In the forum thread on state store guarantees, three lines beginning with "On" introduce a quoted message. List the date and time given in each of them, in order of appearance and in the form used there, together with the name of the writer.

■ Text passage
###

Re: State store guarantees - KStreams 2.8.1

2022-01-26 Thread Matthias J. Sax

Glad you figured it out.

It's not easy to perform checks for this case. The problem is that the 
logic checking topics/partitions does not know anything about the 
operators that are used -- the DSL semantics are not available at runtime.


And the `merge()` operator itself does not have access to input topic 
partition information.



-Matthias

On 1/26/22 12:25 PM, Jiří Syrový wrote:

It's actually my mistake to blame. The whole problem was caused by topic
partition count mismatch.
I would have expected that at least *merge* operator let's you know when
merging two inputs with a mismatching number of partitions.

On Sat, 22 Jan 2022 at 03:46, Matthias J. Sax 
wrote:


Well, it's unclear what the remote lookup does... As Kafka Streams does
not implement this part, my best guess at the moment is to blame it on a
bug in the remote request implementation.

Are you using some of-the-shelf implementation for the remove lookup
part or are you using something build in-house?


-Matthias



On 1/21/22 13:13, Jiří Syrový wrote:

I agree it sounds a bit off, but it seems that even a host that is not
marked as active allows me to query it's store and gives me a result that
is not null.

This application has an API that either queries local or remote
store (basically via HTTP API of active host), but the weird part is I

get

the local response from both instances instead of expected one remote (on
non-active and non-standby host) and one local.

###

■ Provided records
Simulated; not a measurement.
{"formula": "TlSr3NiO6", "space_group": "C2/c", "property": "refractive index and optical absorption", "method": {"name": "r²SCAN+U by independent particles, moved to HSE06's gap, without excitons, local fields, phonons or spin–orbit coupling", "program": "dft", "known_error": "We have no test on magnets, and in our tests on 54 other crystals with direct gaps over 1.2 eV, it missed the refractive index measured below the gap by 3% on average."}, "notes": ["The onsets share the error of HSE06's gap. In our tests on 44 magnetic insulators of 3d metals, HSE06 missed the measured gap, mostly an edge of absorption, by 0.7 eV on average, and was usually too wide.", "Coordinates of k are in the reciprocal axes of the conventional cell.", "The remaining notes are on the crystal's structure and ground state.", "In our tests on oxides, the gap in r²SCAN with a U missed measured ones by 0.5 eV on average, and was about as often too wide as too narrow.", "r²SCAN+U can choose the wrong magnetic order, or give one to a crystal that really has none."], "caution": "Some of these results are doubtful; see the notes after them.", "values": {"refractive_index_at_long_wavelengths": 2.11, "electronic_permittivity": 4.47, "refractive_index_at_589_nm": 2.22, "refractive_index_at_589_nm_by_polarisation": {"at 10° from c": 2.09, "along b": 2.19, "at 11° from a": 2.37}, "birefringence_at_long_wavelengths": 0.222, "birefringence_at_589_nm": 0.279, "abbe_number": null, "onset_of_direct_absorption_at_1_per_μm_eV": 2.56, "onset_above_band_gap_eV": 0.2, "onset_of_direct_absorption_at_10_per_μm_eV": 3.36, "direct_absorption_at_589_nm_per_μm": 0, "efficiency_of_an_ideal_solar_cell_0.5_μm_thick_by_direct_absorption_percent": 8.8}, "structure": {"cell": {"a": 9.212, "b": 9.59, "c": 6.923, "beta": 90.88}, "sites": [["Tl", "4e", 0, 0.7441, 0.25], ["Sr", "4e", 0, 0.1185, 0.25], ["Sr", "8f", 0.185, 0.4332, 0.3799], ["Ni", "4c", 0.25, 0.25, 0], ["O", "8f", 0.073, 0.348, 0.0546], ["O", "8f", 0.1315, 0.0901, 0.9203], ["O", "8f", 0.2271, 0.3224, 0.7059]], "relaxed_in": "r²SCAN+U (U = 2.4 eV on Ni)", "starting_structure": "a guess, made by putting other elements into another crystal's structure, and relaxing or resizing it with learned potentials"}, "ground_state": {"method": "r²SCAN+U", "program": "dft", "energy_above_hull_meV_per_atom": 0, "magnetic_order": "ferromagnetic", "kind_of_order_is_decided_in_this_method": false}, "notes_on_the_results": {"notes": ["Every transition is moved up by 1.47 eV, which makes the least direct gap 2.53 eV, as in HSE06. The band gap in HSE06 is 2.36 eV, and without phonons nothing is absorbed between the two.", "The transition across r²SCAN+U's least direct gap, at a point near k = (0.22, 0, −0.47), is weak: its Kane energy 2|p|²/m is 0.02 eV, as a mean over polarisations. That is summed over the 2 transitions within about 0.03 eV of the lowest. The first transition at that point whose mean Kane energy is 1 eV or more lies 2.69 eV higher.", "Some polarisation reaches 1 per μm at 2.54 eV, and at 2.64 eV all of them do, a spread of 0.11 eV. The first polarisation lies along b and the last nearly perpendicular to the ab plane, 90° apart.", "Up to 10 eV, the mean ε₂, smoothed by 0.1 eV, has 5 peaks, of which the lowest in energy and the most prominent are 0.52 at 2.7 eV, 5.9 at 5.4 eV, 3.4 at 7.2 eV and 3.4 at 9.2 eV.", "The mean index rises by 0.1686 from 656 to 486 nm, for an Abbe number of 7.2, which doesn't count, since the crystal absorbs at or near those wavelengths.", "Sunlight (AM1.5G) offers 8.0 mA/cm² above the band gap of 2.36 eV, of which a film 500 nm thick on a mirror, with no reflection at its front, absorbs 4.6 by direct transitions. With only the radiative loss of a perfect absorber with that gap, a film's efficiency would be 8.8%. That is as uncertain as the absorption near the edge.", "The shift exceeds the gap that it corrects, so the strength of the absorption near the edge is uncertain. Where that absorption is strong, the index is uncertain too, even at long wavelengths. In a magnet one shift for all transitions is crude, and those within an ion's own shell, which colour many such crystals, are missing. If p, d or f levels of Tl form a band edge, spin–orbit coupling mixes them, which can brighten a weak or forbidden transition, though not one that parity forbids, and can shrink the spread between polarisations.", "The remaining notes are on the crystal's structure and ground state.", "The magnetic order is undecided, since the lowest states are too close to rank with confidence.", "The gap depends on the order: in r²SCAN+U and on the same k-points, another state, with opposed spins and no net moment, has a gap that is 0.08 eV wider."]}, "run_times": {"this_property": ["HSE06 single point with band energies (22 atoms, 30 k-points, bands at 6 k-points, spin-polarised): 1.8 min on 16 vCPUs (Intel Xeon).", "r²SCAN+U single point with independent-particle optics (22 atoms, 128 k-points, 204 bands, k·p interpolation between the k-points, spin-polarised): 3.2 min on 16 vCPUs (Intel Xeon).", "r²SCAN+U single point with independent-particle optics (22 atoms, 128 k-points, 1 k-point for the optics, 69 empty bands, spin-polarised): 2.1 min on 16 vCPUs (Intel Xeon).", "Together these used 1.9 vCPU-hours."]}}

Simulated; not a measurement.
{"material": "amorphous Ge₈Se₆₅Te₂₇", "nominal_atomic_percent": {"Ge": 8.0, "Se": 65.0, "Te": 27.0}, "how_its_cells_were_made": "A learned potential (a NEP) cooled 6 melts of about 100 atoms (starting temperature 1200 K) at 0.7 K/ps, under 0.3 GPa, and another, PET-MAD, annealed them. VASP, in r²SCAN+rVV10 without spin, then relaxed each glass's atoms and volume at 0 K. The melts were cooled under a load, which was chosen to bring six trial glasses near their measured densities. So fast a quench leaves more disorder than a real glass has, and the composition may really crystallise or unmix.", "cell": "Number 2 of 5. One cell's values scatter about the glass's.", "atoms_in_the_cell": {"Ge": 8, "Se": 65, "Te": 27}, "structure": {"method": "A learned potential's quench, last relaxed in r²SCAN+rVV10 by our DFT code.", "cubic_cell_side_angstrom": 14.757, "positions_angstrom": {"Ge": [[3.37, 14.0, 10.49], [7.53, 9.56, 10.99], [10.27, 4.83, 2.33], [7.89, 3.63, 14.66], [6.31, 12.63, 12.15], [14.18, 6.24, 12.9], [7.27, 0.19, 0.02], [13.56, 3.8, 10.43]], "Se": [[7.99, 2.97, 12.37], [5.01, 8.78, 8.7], [10.24, 10.95, 5.42], [13.84, 5.25, 0.26], [2.65, 0.9, 1.17], [10.42, 6.84, 1.03], [11.51, 3.14, 5.16], [0.56, 4.38, 11.96], [2.43, 1.31, 11.22], [6.4, 10.78, 2.97], [2.96, 5.68, 13.56], [2.44, 13.65, 8.28], [13.92, 11.46, 13.35], [0.71, 8.24, 13.16], [12.45, 11.02, 2.09], [3.73, 6.76, 0.77], [4.65, 4.33, 12.5], [10.53, 2.47, 8.1], [13.86, 4.89, 8.38], [12.38, 4.44, 3.4], [12.24, 8.72, 6.56], [14.1, 9.63, 11.83], [11.73, 14.21, 6.58], [8.8, 6.73, 12.88], [6.39, 5.1, 2.63], [1.65, 8.54, 6.16], [8.41, 7.65, 4.54], [8.01, 10.37, 8.78], [13.76, 13.54, 7.61], [8.72, 12.52, 12.05], [9.13, 10.25, 12.61], [7.96, 2.06, 3.96], [11.06, 6.65, 6.16], [9.71, 1.08, 9.76], [8.73, 0.82, 12.97], [7.47, 7.15, 10.97], [11.82, 9.2, 8.83], [12.23, 6.81, 11.7], [0.22, 1.78, 6.21], [9.95, 2.98, 0.9], [13.02, 1.59, 14.34], [4.3, 7.82, 4.14], [14.23, 9.96, 3.29], [6.16, 2.18, 0.77], [2.36, 12.26, 1.22], [3.43, 11.55, 7.86], [1.41, 1.96, 8.23], [7.45, 5.98, 14.74], [5.47, 10.45, 11.87], [8.87, 4.23, 7.94], [12.86, 14.35, 0.85], [4.31, 8.99, 0.27], [8.62, 13.92, 8.74], [13.79, 1.41, 10.25], [2.55, 10.0, 1.67], [2.79, 3.95, 3.68], [1.6, 7.14, 9.76], [8.68, 13.93, 1.68], [6.43, 7.5, 7.28], [5.73, 14.0, 10.28], [14.24, 11.49, 6.6], [2.65, 12.28, 11.97], [5.42, 11.98, 6.65], [5.48, 13.45, 14.24], [8.32, 12.43, 5.24]], "Te": [[12.03, 0.9, 12.04], [4.87, 5.84, 6.24], [12.06, 0.68, 4.38], [1.76, 4.5, 8.38], [6.48, 8.01, 2.9], [0.31, 13.4, 12.21], [11.4, 4.35, 11.76], [4.21, 1.91, 13.05], [4.37, 11.15, 4.37], [1.31, 1.92, 3.01], [8.6, 14.73, 6.25], [5.54, 1.84, 4.73], [4.07, 7.33, 10.55], [2.06, 0.23, 5.14], [4.91, 4.08, 8.54], [10.36, 11.34, 8.87], [14.63, 6.73, 5.5], [0.55, 12.04, 4.29], [12.9, 7.29, 1.43], [0.93, 9.23, 8.5], [10.12, 6.31, 8.55], [10.67, 13.22, 0.23], [5.84, 1.66, 7.46], [10.45, 9.8, 3.17], [8.29, 4.8, 4.26], [1.14, 5.89, 3.29], [3.96, 13.71, 2.81]]}}, "density": {"method": "The volume that VASP's r²SCAN+rVV10 gave after the learned potential's quench.", "known_error": "It was about 4% under the measured density in 32 chalcogenide glasses and films.", "g_per_cm3": 4.73}, "thermal_conductivity": {"method": "Calculated by the harmonic theory of Allen and Feldman, in r²SCAN+rVV10 without spin, by our plane-wave PAW DFT code. That relaxed the cell's atoms again at its volume, to 0.003 eV/Å, and found its force constants by perturbation theory, at 300 eV and Γ. They were interpolated to 4×4×4 wavevectors, with the long-ranged forces of the Born charges. A mode's diffusivity sums its couplings to the others by the heat flux, and we gave that sum's delta function a Gaussian's standard deviation of 0.32 meV, which is four spacings of the lower half of the modes. The modes have Bose–Einstein statistics, and the structure is frozen at every temperature. Anharmonicity, the long free paths of sound waves, any electrons' heat and a film's interfaces are left out.", "known_error": "It usually reads low, and it failed its check on changes. For about 35 chalcogenide glasses and films at room temperature, it gave a median of about 0.75 of the measured value, and 0.6 to 1.15 for eight in ten. Most bulk selenides read about 0.7, as did Ge₂Sb₂Te₅, the best-measured film, while one laboratory's films and two Te-rich glasses mostly read high. It followed the changes among bulk Ge–Ga–Se glasses, but among like tellurides it did worse than assuming none. Other temperatures are unchecked, and many such glasses soften or crystallise below 600 K.", "cautions": ["Some of these results are doubtful; see the notes after them."], "at_300_k_w_per_m_k": 0.139, "along_x_y_and_z_at_300_k_w_per_m_k": [0.12, 0.179, 0.119], "by_temperature_w_per_m_k": {"100 K": 0.131, "150 K": 0.136, "200 K": 0.138, "250 K": 0.139, "300 K": 0.139, "400 K": 0.14, "500 K": 0.14, "600 K": 0.14}, "notes_on_the_results": {"cautions": ["In this cell, some interpolated modes away from Γ are imaginary, and are left out."]}}, "dielectric_response": {"method": "Perturbation theory in r²SCAN+rVV10 by our DFT code, on one shifted k-point, with the ions' part from the harmonic modes at Γ. One soft mode can dominate that part in a cell.", "known_error": "These weren't checked against measurements, and defect levels in a quenched cell's gap can inflate them. In 99 chalcogenide cells the electronic constant was a median 6% above that of a method in VASP, and the static one 9%. In this cell, the program warned that the k-points may be too few for this response.", "electronic_dielectric_constant": 10.2, "static_dielectric_constant": 18.4, "mean_born_charges_e": {"Ge": 2.52, "Se": -0.73, "Te": 1.01}}, "notes_on_the_results": {"remarks": ["One melt gave no relaxation. The relaxation stalled."]}, "run_times": ["r²SCAN+rVV10 relaxation, perturbation theory with a field and Allen–Feldman sums in our DFT code (100 atoms): 1,237 s on 16 vCPUs (AMD EPYC)."]}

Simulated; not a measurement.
{"material": "amorphous Ti₅₁Nb₃₅Ta₁₄ oxide", "nominal_atomic_percent": {"Nb": 10.79, "O": 69.18, "Ta": 4.31, "Ti": 15.72}, "how_its_cells_were_made": "The learned potential PET-MAD-S 1.6 cooled 6 melts of about 102 atoms (starting temperature 3300 to 3700 K) at 72 to 81 K/ps, with its pressure corrected to DFT's, to 45% of their starting temperature, and then to 300 K in a few ps. VASP, in r²SCAN+rVV10 without spin, then relaxed each glass's atoms and volume at 0 K. Springs kept the hot anions from pairing. So fast a quench leaves more disorder than a real glass has, and the composition may really crystallise or unmix.", "cell": "Number 4 of 6. One cell's values scatter about the glass's.", "atoms_in_the_cell": {"Nb": 11, "O": 72, "Ta": 5, "Ti": 16}, "structure": {"method": "A learned potential's quench, last relaxed in r²SCAN+rVV10 by our DFT code.", "cubic_cell_side_angstrom": 10.902, "positions_angstrom": {"Nb": [[7.96, 3.65, 5.98], [10.59, 6.22, 6.07], [0.72, 6.2, 2.78], [4.63, 1.03, 10.7], [9.91, 10.63, 8.11], [0.73, 3.05, 0.63], [8.64, 7.84, 1.06], [10.22, 4.51, 8.72], [3.74, 7.95, 8.69], [7.17, 8.78, 8.87], [7.86, 1.78, 9.14]], "O": [[7.14, 2.35, 7.44], [8.28, 3.97, 8.97], [5.91, 2.86, 5.57], [6.03, 4.75, 10.52], [8.08, 10.78, 8.94], [9.7, 1.64, 8.53], [7.64, 8.93, 10.68], [9.7, 6.27, 8.06], [4.34, 7.14, 7.14], [10.38, 7.26, 1.97], [5.94, 1.19, 9.35], [8.15, 6.89, 2.87], [8.09, 4.16, 1.81], [1.56, 9.82, 2.1], [3.49, 3.18, 6.59], [10.67, 5.44, 4.16], [1.0, 4.95, 1.2], [9.16, 8.73, 8.23], [5.91, 6.96, 1.41], [2.56, 5.06, 3.27], [2.94, 0.69, 4.59], [4.5, 5.39, 5.16], [10.26, 3.81, 10.45], [2.16, 7.22, 1.31], [0.79, 3.62, 8.02], [8.19, 6.27, 0.26], [0.56, 5.94, 9.57], [5.2, 8.76, 9.42], [1.32, 7.61, 3.93], [8.63, 0.68, 2.73], [9.69, 4.41, 6.54], [8.8, 1.98, 5.22], [1.11, 1.71, 10.21], [10.38, 2.45, 1.85], [1.44, 3.02, 4.72], [4.03, 3.05, 3.76], [2.0, 7.99, 9.86], [7.01, 6.95, 8.72], [6.56, 7.73, 4.99], [7.06, 5.07, 6.87], [3.16, 10.78, 10.67], [4.31, 9.24, 5.57], [1.5, 9.65, 5.49], [3.58, 6.04, 9.48], [5.45, 4.57, 2.44], [2.29, 3.99, 10.19], [4.41, 2.78, 0.57], [0.64, 7.54, 7.1], [1.64, 5.47, 5.99], [7.65, 9.19, 2.37], [5.71, 0.21, 1.05], [3.03, 9.43, 7.83], [9.91, 9.28, 3.86], [4.77, 0.63, 6.64], [4.04, 7.5, 3.56], [3.71, 5.34, 0.88], [4.06, 8.8, 1.12], [2.18, 2.52, 1.97], [8.0, 1.98, 0.11], [5.57, 10.77, 3.86], [10.09, 8.14, 10.64], [9.27, 7.29, 5.43], [6.7, 2.05, 2.72], [7.52, 4.29, 4.34], [0.45, 9.78, 8.86], [0.29, 0.56, 3.9], [10.03, 10.69, 6.32], [1.88, 0.97, 7.4], [5.23, 4.11, 8.36], [7.75, 10.16, 4.88], [6.59, 9.54, 7.2], [3.76, 2.29, 9.05]], "Ta": [[4.81, 7.26, 5.25], [2.82, 4.34, 5.19], [9.33, 0.33, 4.52], [10.85, 7.82, 8.94], [2.84, 10.62, 6.3]], "Ti": [[5.07, 2.46, 7.2], [4.2, 4.16, 9.98], [1.92, 2.3, 8.68], [6.78, 5.35, 1.18], [6.77, 10.85, 2.58], [4.16, 7.11, 1.81], [0.83, 9.35, 3.78], [5.96, 3.33, 3.75], [8.2, 8.16, 4.08], [2.08, 6.0, 10.7], [8.46, 2.45, 1.79], [2.41, 9.21, 0.64], [3.58, 3.9, 2.16], [5.86, 10.27, 5.69], [1.77, 1.66, 3.68], [6.84, 5.12, 8.66]]}}, "density": {"method": "The volume that VASP's r²SCAN+rVV10 gave after the learned potential's quench.", "known_error": "It was 4% from the measured density (root mean square) in 45 oxide glasses and dense films.", "g_per_cm3": 4.93}, "thermal_conductivity": {"method": "Calculated by the harmonic theory of Allen and Feldman, in r²SCAN+rVV10 without spin, by our plane-wave PAW DFT code. That relaxed the cell's atoms again at its volume, to 0.003 eV/Å, and found its force constants by perturbation theory, at 500 eV and Γ. They were interpolated to 4×4×4 wavevectors, with the long-ranged forces of the Born charges. A mode's diffusivity sums its couplings to the others by the heat flux, and we gave that sum's delta function a Gaussian's standard deviation of 1.1 meV, which is four spacings of the lower half of the modes. The modes have Bose–Einstein statistics, and the structure is frozen at every temperature. Anharmonicity, the long free paths of sound waves, any electrons' heat and a film's interfaces are left out.", "known_error": "It usually reads low, and it failed its check on films. For about 55 bulk oxide glasses at room temperature, it gave a median 0.8 of the measured value, and 0.65 to 1.1 for eight in ten. About a quarter of those were measured as diffusivities, which we multiplied by our own heat capacities. For 19 oxide and nitride films the median was 0.8 too, but that range was 0.5 to 1.6, and it predicted the changes between one laboratory's films no better than assuming none. In–Zn and In–Ga–Zn oxides read 0.45 to 0.75, and no oxide of Hf or Zr could be checked. Other temperatures are nearly unchecked, and the cold values can be much lower still, as Si₃N₄'s was at 100 K.", "at_300_k_w_per_m_k": 0.929, "along_x_y_and_z_at_300_k_w_per_m_k": [0.883, 0.855, 1.05], "by_temperature_w_per_m_k": {"100 K": 0.443, "150 K": 0.627, "200 K": 0.761, "250 K": 0.858, "300 K": 0.929, "400 K": 1.02, "500 K": 1.08, "600 K": 1.11}}, "dielectric_response": {"method": "Perturbation theory in r²SCAN+rVV10 by our DFT code, on a shifted 2×2×2 mesh, with the ions' part from the harmonic modes at Γ. One soft mode can dominate that part in a cell.", "known_error": "These weren't themselves checked against measurements. In 356 oxide cells both constants were a median 2% above those of a method in VASP, whose static constant erred by about 25% against measured oxides. That one was 1.6 to 1.8 times too high for five of nine films with much La or Zr, and only 0.4 to 0.6 of the four highest measured constants, those of Nb₂O₅, SrTa₂O₆, LaLuO₃ and a bismuth borate.", "electronic_dielectric_constant": 5.18, "static_dielectric_constant": 26.1, "mean_born_charges_e": {"Nb": 6.43, "O": -2.63, "Ta": 6.89, "Ti": 5.25}}, "run_times": ["r²SCAN+rVV10 relaxation, perturbation theory with a field and Allen–Feldman sums in our DFT code (104 atoms): 610 s on 16 vCPUs (AMD EPYC)."]}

###

■ Task answer
- 1/26/22 12:25 PM: Jiří Syrový
- Sat, 22 Jan 2022 at 03:46: Matthias J. Sax
- 1/21/22 13:13: Jiří Syrový